* [YOUR ASSIGNMENT]
According to the forum thread on IP string manipulation, what range of values can each dot delimited octet have?

* [PASSAGE TO READ]
____
Python Forum
IP string manipulation problem - Printable Version

+- Python Forum (https://python-forum.io)
+-- Forum: Python Coding (https://python-forum.io/forum-7.html)
+--- Forum: General Coding Help (https://python-forum.io/forum-8.html)
+--- Thread: IP string manipulation problem (/thread-15734.html)

Pages: 1 2


IP string manipulation problem - TheRealNoob - Jan-29-2019

Dear all,

I'm a complete beginner to Python and I have a question as to which direction I should take to achieve a string manipulation issue.

I have a device that gives me lists of IPs(v4) in this form:

10.1.1.0
10.1.1.2
10.1.1.4-10.1.1.5 <-- 2 contiguous numbers
10.1.1.7
10.1.1.11-10.1.1.13 <-- N variable contiguous numbers
10.1.1.21
...

What I need to achieve is a CVS list of all the actual IPs. (10.1.1.0, 10.1.1.2, 10.1.1.4, 10.1.1.5, 10.1.1.7, 10.1.1.11, 10.1.1.12, 10.1.1.13, 10.1.1.21)

I understand this is somewhat complex (certainly for me it is) the IPs can vary from 1 to 3 characters (with values ranging from 0 to 255) for each dot delimited octet, so any fixed char position is not ok.
____
* [RECORD EXCERPTS]
Relaxed crystal structures

KMoO2 (R-3m), relaxed in r2SCAN+U:
{"group": "R-3m", "cell": {"a": 3.265, "c": 17.911}, "sites": [["K", "3a", 0, 0, 0], ["Mo", "3b", 0, 0, 0.5], ["O", "6c", 0, 0, 0.2268]]}

CsFe3Mo2O11 (P321), relaxed in r2SCAN+U:
{"group": "P321", "cell": {"a": 5.802, "c": 9.377}, "sites": [["Cs", "1b", 0, 0, 0.5], ["Fe", "3e", 0.3278, 0, 0], ["Mo", "2d", "1/3", "2/3", 0.2704], ["O", "1a", 0, 0, 0], ["O", "2d", "1/3", "2/3", 0.9916], ["O", "2d", "1/3", "2/3", 0.4532], ["O", "6g", 0.3121, 0.9505, 0.2119]]}

NaFeMoO5 (P3m1), relaxed in r2SCAN+U:
{"group": "P3m1", "cell": {"a": 6.639, "c": 11.484}, "sites": [["Fe", "1a", 0, 0, 0], ["Fe", "3d", 0.5015, 0.4985, 0.0089], ["O", "1b", "1/3", "2/3", 0.0321], ["O", "3d", 0.8309, 0.1691, 1.0042], ["O", "3d", 0.524, 0.476, 0.1885], ["Mo", "1c", "2/3", "1/3", 0.2479], ["O", "1c", "2/3", "1/3", 0.4], ["O", "1a", 0, 0, 0.1772], ["Mo", "1a", 0, 0, 0.3334], ["O", "3d", 0.1458, 0.8542, 0.3835], ["Na", "1b", "1/3", "2/3", 0.2717], ["Na", "3d", 0.5038, 0.4962, 0.5217], ["O", "3d", 0.857, 0.143, 0.6215], ["Mo", "1a", 0, 0, 0.6749], ["O", "1a", 0, 0, 0.8331], ["O", "1b", "1/3", "2/3", 0.629], ["Mo", "1b", "1/3", "2/3", 0.7819], ["O", "3d", 0.4771, 0.5229, 0.8376]]}

NaMnMoO5 (Cm), relaxed in r2SCAN+U:
{"group": "Cm", "cell": {"a": 11.124, "b": 7.021, "c": 11.283, "beta": 90.49}, "sites": [["Na", "2a", 0, 0, 0], ["Na", "2a", 0.188, 0, 0.72], ["Na", "4b", 0.2642, 0.251, 0.9766], ["Mn", "2a", 0.0115, 0, 0.4662], ["Mn", "2a", 0.5172, 0, 0.4604], ["Mn", "4b", 0.2686, 0.2513, 0.4678], ["Mo", "2a", 0.1855, 0, 0.2465], ["Mo", "2a", 0.5133, 0, 0.7907], ["Mo", "2a", 0.5217, 0, 0.1337], ["Mo", "2a", 0.8453, 0, 0.701], ["O", "2a", 0.0348, 0, 0.296], ["O", "2a", 0.1846, 0, 0.0912], ["O", "2a", 0.2043, 0, 0.489], ["O", "2a", 0.3622, 0, 0.8404], ["O", "2a", 0.5165, 0, 0.632], ["O", "2a", 0.5176, 0, 0.2936], ["O", "2a", 0.6698, 0, 0.0814], ["O", "2a", 0.7129, 0, 0.4548], ["O", "2a", 0.8494, 0, 0.8552], ["O", "2a", 0.9927, 0, 0.6417], ["O", "4b", 0.0887, 0.2934, 0.8409], ["O", "4b", 0.2575, 0.2107, 0.2992], ["O", "4b", 0.2756, 0.2904, 0.6426], ["O", "4b", 0.4483, 0.2038, 0.0786], ["O", "4b", 0.4555, 0.2509, 0.4635]]}

Ag4Fe2Mo3O14 (R3m), relaxed in r2SCAN+U:
{"group": "R3m", "cell": {"a": 6.633, "c": 51.108}, "sites": [["Fe", "3a", 0, 0, 0], ["Fe", "9b", 0.4988, 0.5012, 0.0023], ["O", "3a", 0, 0, 0.6739], ["O", "9b", 0.1687, 0.8313, 0.0015], ["O", "9b", 0.4767, 0.5233, 0.043], ["Mo", "3a", 0, 0, 0.3895], ["O", "3a", 0, 0, 0.4239], ["O", "3a", 0, 0, 0.0403], ["Mo", "3a", 0, 0, 0.0751], ["O", "9b", 0.8553, 0.1447, 0.0872], ["Ag", "3a", 0, 0, 0.7323], ["Ag", "9b", 0.5092, 0.4908, 0.1179], ["O", "9b", 0.1469, 0.8531, 0.1433], ["Mo", "3a", 0, 0, 0.1546], ["O", "3a", 0, 0, 0.1891], ["O", "3a", 0, 0, 0.8153], ["Mo", "3a", 0, 0, 0.8503], ["O", "9b", 0.52, 0.48, 0.1946], ["Ag", "3a", 0, 0, 0.5043], ["Ag", "9b", 0.156, 0.844, 0.2228], ["O", "9b", 0.8097, 0.1903, 0.2482], ["Mo", "3a", 0, 0, 0.9271], ["O", "3a", 0, 0, 0.9626], ["O", "3a", 0, 0, 0.5838], ["Mo", "3a", 0, 0, 0.6181], ["O", "9b", 0.1889, 0.8111, 0.2972]]}

Fe2MoO6 (R3m), relaxed in HSE06:
{"group": "R3m", "cell": {"a": 6.65, "c": 19.277}, "sites": [["Fe", "3a", 0, 0, 0], ["Fe", "9b", 0.5004, 0.4996, 0.0008], ["Mo", "3a", 0, 0, 0.8065], ["Mo", "3a", 0, 0, 0.1964], ["O", "3a", 0, 0, 0.3432], ["O", "9b", 0.8331, 0.1669, 0.9965], ["O", "9b", 0.5267, 0.4733, 0.104], ["O", "9b", 0.4751, 0.5249, 0.8967], ["O", "3a", 0, 0, 0.8971], ["O", "3a", 0, 0, 0.1052]]}

Na4Fe2Mo3O14 (R3m), relaxed in r2SCAN+U:
{"group": "R3m", "cell": {"a": 6.589, "c": 49.97}, "sites": [["Fe", "3a", 0, 0, 0], ["Fe", "9b", 0.4989, 0.5011, 0.0021], ["O", "3a", 0, 0, 0.6746], ["O", "9b", 0.1688, 0.8312, 0.0015], ["O", "9b", 0.4767, 0.5233, 0.0438], ["Mo", "3a", 0, 0, 0.3909], ["O", "3a", 0, 0, 0.4259], ["O", "3a", 0, 0, 0.0417], ["Mo", "3a", 0, 0, 0.0773], ["O", "9b", 0.8531, 0.1469, 0.089], ["Na", "3a", 0, 0, 0.7287], ["Na", "9b", 0.5034, 0.4966, 0.1191], ["O", "9b", 0.1472, 0.8528, 0.1446], ["Mo", "3a", 0, 0, 0.1563], ["O", "3a", 0, 0, 0.1917], ["O", "3a", 0, 0, 0.8131], ["Mo", "3a", 0, 0, 0.8489], ["O", "9b", 0.5192, 0.4808, 0.1934], ["Na", "3a", 0, 0, 0.5037], ["Na", "9b", 0.1599, 0.8401, 0.222], ["O", "9b", 0.8107, 0.1893, 0.2467], ["Mo", "3a", 0, 0, 0.9255], ["O", "3a", 0, 0, 0.962], ["O", "3a", 0, 0, 0.5812], ["Mo", "3a", 0, 0, 0.6162], ["O", "9b", 0.189, 0.811, 0.2962]]}

Na3FeMo2O9 (R3m), relaxed in r2SCAN+U:
{"group": "R3m", "cell": {"a": 6.557, "c": 65.582}, "sites": [["Fe", "3a", 0, 0, 0], ["Fe", "9b", 0.5009, 0.4991, 0.0019], ["O", "3a", 0, 0, 0.3397], ["O", "9b", 0.8315, 0.1685, 0.0015], ["O", "9b", 0.5228, 0.4772, 0.0337], ["Mo", "3a", 0, 0, 0.7109], ["O", "3a", 0, 0, 0.7376], ["O", "3a", 0, 0, 0.0323], ["Mo", "3a", 0, 0, 0.0594], ["O", "9b", 0.1477, 0.8523, 0.0684], ["Na", "3a", 0, 0, 0.381], ["Na", "9b", 0.4964, 0.5036, 0.091], ["O", "9b", 0.8522, 0.1478, 0.1109], ["Mo", "3a", 0, 0, 0.1199], ["O", "3a", 0, 0, 0.1469], ["O", "3a", 0, 0, 0.4456], ["Mo", "3a", 0, 0, 0.4727], ["O", "9b", 0.4813, 0.5187, 0.1481], ["Na", "3a", 0, 0, 0.7965], ["Na", "9b", 0.8334, 0.1666, 0.1694], ["O", "9b", 0.1855, 0.8145, 0.1895], ["Mo", "3a", 0, 0, 0.5317], ["O", "3a", 0, 0, 0.5587], ["O", "3a", 0, 0, 0.8574], ["Mo", "3a", 0, 0, 0.8846], ["O", "9b", 0.8146, 0.1854, 0.2266], ["Na", "3a", 0, 0, 0.209], ["Na", "9b", 0.1731, 0.8269, 0.2482], ["O", "9b", 0.522, 0.478, 0.2674], ["Mo", "3a", 0, 0, 0.9433], ["O", "3a", 0, 0, 0.9712], ["O", "3a", 0, 0, 0.2684], ["Mo", "3a", 0, 0, 0.295], ["O", "9b", 0.1448, 0.8552, 0.3053]]}

Na9Fe4VMo5O28 (R3m), relaxed in r2SCAN+U:
{"group": "R3m", "cell": {"a": 6.552, "c": 50}, "sites": [["Fe", "3a", 0, 0, 0], ["Fe", "9b", 0.5013, 0.4987, 0.0001], ["O", "3a", 0, 0, 0.6744], ["O", "9b", 0.1683, 0.8317, 0], ["O", "9b", 0.4773, 0.5227, 0.0424], ["Mo", "3a", 0, 0, 0.3894], ["O", "3a", 0, 0, 0.4246], ["O", "3a", 0, 0, 0.041], ["Mo", "3a", 0, 0, 0.0766], ["O", "9b", 0.8525, 0.1475, 0.0884], ["Na", "3a", 0, 0, 0.7268], ["Na", "9b", 0.5033, 0.4967, 0.1175], ["O", "9b", 0.1479, 0.8521, 0.144], ["Mo", "3a", 0, 0, 0.1557], ["O", "3a", 0, 0, 0.1911], ["O", "3a", 0, 0, 0.8123], ["Mo", "3a", 0, 0, 0.8479], ["O", "9b", 0.5187, 0.4813, 0.1927], ["Na", "3a", 0, 0, 0.5019], ["Na", "9b", 0.1659, 0.8341, 0.2205], ["O", "9b", 0.8141, 0.1859, 0.2468], ["Mo", "3a", 0, 0, 0.9251], ["O", "3a", 0, 0, 0.9607], ["O", "3a", 0, 0, 0.582], ["V", "3a", 0, 0, 0.6153], ["O", "9b", 0.1913, 0.8087, 0.2948], ["Na", "3a", 0, 0, 0.2745]]}

Na9Fe4Mo5O24(PO4) (R3m), relaxed in r2SCAN+U:
{"group": "R3m", "cell": {"a": 6.534, "c": 49.711}, "sites": [["Fe", "3a", 0, 0, 0], ["Fe", "9b", 0.5031, 0.4969, -0.0003], ["O", "3a", 0, 0, 0.6755], ["O", "9b", 0.17, 0.83, 0.999], ["O", "9b", 0.4775, 0.5225, 0.0423], ["Mo", "3a", 0, 0, 0.3893], ["O", "3a", 0, 0, 0.4247], ["O", "3a", 0, 0, 0.0406], ["Mo", "3a", 0, 0, 0.0766], ["O", "9b", 0.8524, 0.1476, 0.0884], ["Na", "3a", 0, 0, 0.7269], ["Na", "9b", 0.5031, 0.4969, 0.118], ["O", "9b", 0.1482, 0.8518, 0.1445], ["Mo", "3a", 0, 0, 0.1564], ["O", "3a", 0, 0, 0.192], ["O", "3a", 0, 0, 0.8129], ["Mo", "3a", 0, 0, 0.8487], ["O", "9b", 0.5183, 0.4817, 0.1936], ["Na", "3a", 0, 0, 0.5026], ["Na", "9b", 0.1682, 0.8318, 0.2221], ["O", "9b", 0.8147, 0.1853, 0.2473], ["Mo", "3a", 0, 0, 0.9254], ["O", "3a", 0, 0, 0.9611], ["O", "3a", 0, 0, 0.5856], ["P", "3a", 0, 0, 0.616], ["O", "9b", 0.2049, 0.7951, 0.2943], ["Na", "3a", 0, 0, 0.275]]}

Na9Fe4Mo5O24(PO4) (R3m), relaxed in r2SCAN+U:
{"group": "R3m", "cell": {"a": 6.441, "c": 51.367}, "sites": [["Fe", "3a", 0, 0, 0], ["Fe", "9b", 0.4984, 0.5016, 0.0153], ["O", "3a", 0, 0, 0.6856], ["O", "9b", 0.162, 0.838, 0.0123], ["O", "9b", 0.479, 0.521, 0.0548], ["Mo", "3a", 0, 0, 0.4023], ["O", "3a", 0, 0, 0.4362], ["O", "3a", 0, 0, 0.06], ["Mo", "3a", 0, 0, 0.0936], ["O", "9b", 0.8468, 0.1532, 0.1041], ["Na", "3a", 0, 0, 0.7443], ["Na", "9b", 0.5043, 0.4957, 0.1321], ["O", "9b", 0.1497, 0.8503, 0.1578], ["Mo", "3a", 0, 0, 0.1695], ["O", "3a", 0, 0, 0.2041], ["O", "3a", 0, 0, 0.8275], ["Mo", "3a", 0, 0, 0.8622], ["O", "9b", 0.5155, 0.4845, 0.2062], ["Na", "3a", 0, 0, 0.5157], ["Na", "9b", 0.1647, 0.8353, 0.2334], ["O", "9b", 0.7998, 0.2002, 0.2595], ["P", "3a", 0, 0, 0.9339], ["O", "3a", 0, 0, 0.9653], ["O", "3a", 0, 0, 0.5952], ["Mo", "3a", 0, 0, 0.6289], ["O", "9b", 0.1853, 0.8147, 0.3089], ["Na", "3a", 0, 0, 0.2846]]}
____
* [EXPECTED ANSWER]
From 0 to 255.